The complete set of 198 Hints are available in paperback from the CYC-Net Press store.

What characterises the helpful Child and Youth Care intervention is that the young person is enabled to resume, as soon as possible, his or her activity in the life space. The worker, on the sidelines of the game so to speak, may play the role of coach, consultant, encourager or referee (one of Redl’s images of our work) before leading the youth back into the current activity.
The idea is not to disturb the momentum by too much of an interruption. The fact that the young person was already involved in some activity was a positive: there was participation, interaction, learning, satisfaction – whatever the goals or benefits of the activity might have been – and if we have had to intervene because of some difficulty, we want the youth back in the activity quickly. It is always better to offer kids to the possibility of success and satisfaction where this is likely rather than withdrawing them from the very milieu which may promote this.
An important concern, however, is whether we gave the youngster enough to be able to resume the activity. Our on-the-floor judgements are critical in these life-space interventions. Sometimes we are tempted to cheat at this point, for example by pulling rank to get quick compliance ("Don’t you ever let me see you doing that again ... now off with you ...").

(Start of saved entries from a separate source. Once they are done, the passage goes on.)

Relaxed structures: Co2CuAl4

In Co2CuAl4, every Co atom was replaced by Ni, Ru, Rh or Pt. Each began in the structure of Co2CuAl4, and the atoms and the lattice relaxed within its symmetry.

Co2CuAl4 (I4/mmm), relaxed in PBEsol (our DFT code):
{"group": "I4/mmm", "cell": {"a": 2.761, "c": 24.468}, "sites": [["Al", "4e", 0, 0, 0.2061], ["Al", "4e", 0, 0, 0.3832], ["Co", "4e", 0, 0, 0.06], ["Cu", "2b", 0, 0, 0.5]]}

Co2CuAl4 (I4/mmm), relaxed in LDA (VASP):
{"group": "I4/mmm", "cell": {"a": 2.745, "c": 24.212}, "sites": [["Al", "4e", 0, 0, 0.2059], ["Al", "4e", 0, 0, 0.384], ["Co", "4e", 0, 0, 0.0595], ["Cu", "2b", 0, 0, 0.5]]}

Co2CuAl4 (I4/mmm), relaxed in OFR2 (VASP):
{"group": "I4/mmm", "cell": {"a": 2.749, "c": 24.407}, "sites": [["Al", "4e", 0, 0, 0.2064], ["Al", "4e", 0, 0, 0.3821], ["Co", "4e", 0, 0, 0.0606], ["Cu", "2b", 0, 0, 0.5]]}

Co2CuAl4 (I4/mmm), relaxed in r2SCAN+rVV10 (our DFT code):
{"group": "I4/mmm", "cell": {"a": 2.752, "c": 24.366}, "sites": [["Al", "4e", 0, 0, 0.2063], ["Al", "4e", 0, 0, 0.3823], ["Co", "4e", 0, 0, 0.0606], ["Cu", "2b", 0, 0, 0.5]]}

Co2CuAl4 (I4/mmm), relaxed in HSE06 (our DFT code):
{"group": "I4/mmm", "cell": {"a": 2.773, "c": 24.553}, "sites": [["Al", "4e", 0, 0, 0.2056], ["Al", "4e", 0, 0, 0.3848], ["Co", "4e", 0, 0, 0.0618], ["Cu", "2b", 0, 0, 0.5]]}

Ni2CuAl4 (I4/mmm), relaxed in PBEsol (our DFT code):
{"group": "I4/mmm", "cell": {"a": 2.761, "c": 24.563}, "sites": [["Al", "4e", 0, 0, 0.206], ["Al", "4e", 0, 0, 0.3805], ["Cu", "2b", 0, 0, 0.5], ["Ni", "4e", 0, 0, 0.0608]]}

Ni2CuAl4 (I4/mmm), relaxed in r2SCAN+rVV10 (our DFT code):
{"group": "I4/mmm", "cell": {"a": 2.75, "c": 24.509}, "sites": [["Al", "4e", 0, 0, 0.2063], ["Al", "4e", 0, 0, 0.3795], ["Cu", "2b", 0, 0, 0.5], ["Ni", "4e", 0, 0, 0.0612]]}

Ni2CuAl4 (I4/mmm), relaxed in HSE06 (our DFT code):
{"group": "I4/mmm", "cell": {"a": 2.777, "c": 24.487}, "sites": [["Al", "4e", 0, 0, 0.2072], ["Al", "4e", 0, 0, 0.3789], ["Cu", "2b", 0, 0, 0.5], ["Ni", "4e", 0, 0, 0.0632]]}

Ru2CuAl4 (I4/mmm), relaxed in PBEsol (our DFT code):
{"group": "I4/mmm", "cell": {"a": 3.231, "c": 18.909}, "sites": [["Al", "4e", 0, 0, 0.211], ["Al", "4e", 0, 0, 0.3703], ["Cu", "2b", 0, 0, 0.5], ["Ru", "4e", 0, 0, 0.0766]]}

Ru2CuAl4 (I4/mmm), relaxed in r2SCAN+rVV10 (our DFT code):
{"group": "I4/mmm", "cell": {"a": 3.222, "c": 18.933}, "sites": [["Al", "4e", 0, 0, 0.2113], ["Al", "4e", 0, 0, 0.3695], ["Cu", "2b", 0, 0, 0.5], ["Ru", "4e", 0, 0, 0.077]]}

Ru2CuAl4 (I4/mmm), relaxed in HSE06 (our DFT code):
{"group": "I4/mmm", "cell": {"a": 3.229, "c": 19.096}, "sites": [["Al", "4e", 0, 0, 0.2114], ["Al", "4e", 0, 0, 0.3706], ["Cu", "2b", 0, 0, 0.5], ["Ru", "4e", 0, 0, 0.0794]]}

Rh2CuAl4 (I4/mmm), unstable to distortion according to a learned potential, relaxed in PBEsol (our DFT code):
{"group": "I4/mmm", "cell": {"a": 3.253, "c": 18.717}, "sites": [["Al", "4e", 0, 0, 0.2129], ["Al", "4e", 0, 0, 0.369], ["Cu", "2b", 0, 0, 0.5], ["Rh", "4e", 0, 0, 0.0772]]}

Rh2CuAl4 (I4/mmm), unstable to distortion according to a learned potential, relaxed in r2SCAN+rVV10 (our DFT code):
{"group": "I4/mmm", "cell": {"a": 3.242, "c": 18.756}, "sites": [["Al", "4e", 0, 0, 0.2129], ["Al", "4e", 0, 0, 0.3683], ["Cu", "2b", 0, 0, 0.5], ["Rh", "4e", 0, 0, 0.0775]]}

Rh2CuAl4 (I4/mmm), unstable to distortion according to a learned potential, relaxed in HSE06 (our DFT code):
{"group": "I4/mmm", "cell": {"a": 3.257, "c": 18.931}, "sites": [["Al", "4e", 0, 0, 0.2127], ["Al", "4e", 0, 0, 0.3692], ["Cu", "2b", 0, 0, 0.5], ["Rh", "4e", 0, 0, 0.0801]]}

Pt2CuAl4 (I4/mmm), relaxed in PBEsol (our DFT code):
{"group": "I4/mmm", "cell": {"a": 2.834, "c": 25.944}, "sites": [["Al", "4e", 0, 0, 0.2088], ["Al", "4e", 0, 0, 0.3707], ["Cu", "2b", 0, 0, 0.5], ["Pt", "4e", 0, 0, 0.0675]]}

Pt2CuAl4 (I4/mmm), relaxed in LDA (VASP):
{"group": "I4/mmm", "cell": {"a": 2.821, "c": 25.748}, "sites": [["Al", "4e", 0, 0, 0.2086], ["Al", "4e", 0, 0, 0.3709], ["Cu", "2b", 0, 0, 0.5], ["Pt", "4e", 0, 0, 0.0671]]}

Pt2CuAl4 (I4/mmm), relaxed in OFR2 (VASP):
{"group": "I4/mmm", "cell": {"a": 2.827, "c": 25.918}, "sites": [["Al", "4e", 0, 0, 0.2092], ["Al", "4e", 0, 0, 0.3698], ["Cu", "2b", 0, 0, 0.5], ["Pt", "4e", 0, 0, 0.0681]]}

Pt2CuAl4 (I4/mmm), relaxed in r2SCAN+rVV10 (our DFT code):
{"group": "I4/mmm", "cell": {"a": 2.829, "c": 25.878}, "sites": [["Al", "4e", 0, 0, 0.2092], ["Al", "4e", 0, 0, 0.3699], ["Cu", "2b", 0, 0, 0.5], ["Pt", "4e", 0, 0, 0.0681]]}

Pt2CuAl4 (I4/mmm), relaxed in HSE06 (our DFT code):
{"group": "I4/mmm", "cell": {"a": 2.854, "c": 25.855}, "sites": [["Al", "4e", 0, 0, 0.2098], ["Al", "4e", 0, 0, 0.3702], ["Cu", "2b", 0, 0, 0.5], ["Pt", "4e", 0, 0, 0.0689]]}

Pt2CuAl4 (I4/mmm), held on the lattice of Co2CuAl4, relaxed in r2SCAN (our DFT code):
{"group": "I4/mmm", "cell": {"a": 2.758, "c": 24.421}, "sites": [["Al", "4e", 0, 0, 0.2116], ["Al", "4e", 0, 0, 0.365], ["Cu", "2b", 0, 0, 0.5], ["Pt", "4e", 0, 0, 0.0696]]}

Pt2CuAl4 (I4/mmm), held on the lattice of Co2CuAl4, relaxed in PBEsol (our DFT code):
{"group": "I4/mmm", "cell": {"a": 2.761, "c": 24.468}, "sites": [["Al", "4e", 0, 0, 0.2113], ["Al", "4e", 0, 0, 0.3657], ["Cu", "2b", 0, 0, 0.5], ["Pt", "4e", 0, 0, 0.0689]]}

Pt2CuAl4 (I4/mmm), held on the lattice of Co2CuAl4, relaxed in r2SCAN+rVV10 (our DFT code):
{"group": "I4/mmm", "cell": {"a": 2.752, "c": 24.366}, "sites": [["Al", "4e", 0, 0, 0.2116], ["Al", "4e", 0, 0, 0.3651], ["Cu", "2b", 0, 0, 0.5], ["Pt", "4e", 0, 0, 0.0694]]}

Pt2CuAl4 (I4/mmm), held on the lattice of Co2CuAl4, relaxed in HSE06 (our DFT code):
{"group": "I4/mmm", "cell": {"a": 2.773, "c": 24.546}, "sites": [["Al", "4e", 0, 0, 0.2108], ["Al", "4e", 0, 0, 0.3666], ["Cu", "2b", 0, 0, 0.5], ["Pt", "4e", 0, 0, 0.0694]]}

At other times our perception of what is needed gets blurred: where we needed only to encourage, we give a lecture; where we needed to demonstrate or teach something, we give only a warning; where a knowing look might suffice we send the youth to his room.
The skill lies in the background knowledge we have of the kid (how he or she is managing current learning and developmental tasks) coupled with our assessment of what has just gone wrong and what is needed at this point – a skill, new knowledge, a resource, confidence ... or just a reminder of something we have previously worked at.
If we feel we have done enough in our intervention, then returning youth to their current activity is will be positive. If we have done too much, we are unnecessarily interrupting their lives. If we have not done enough, we only set them up for further trouble or failure and we compromise their sense of achievement and self-confidence.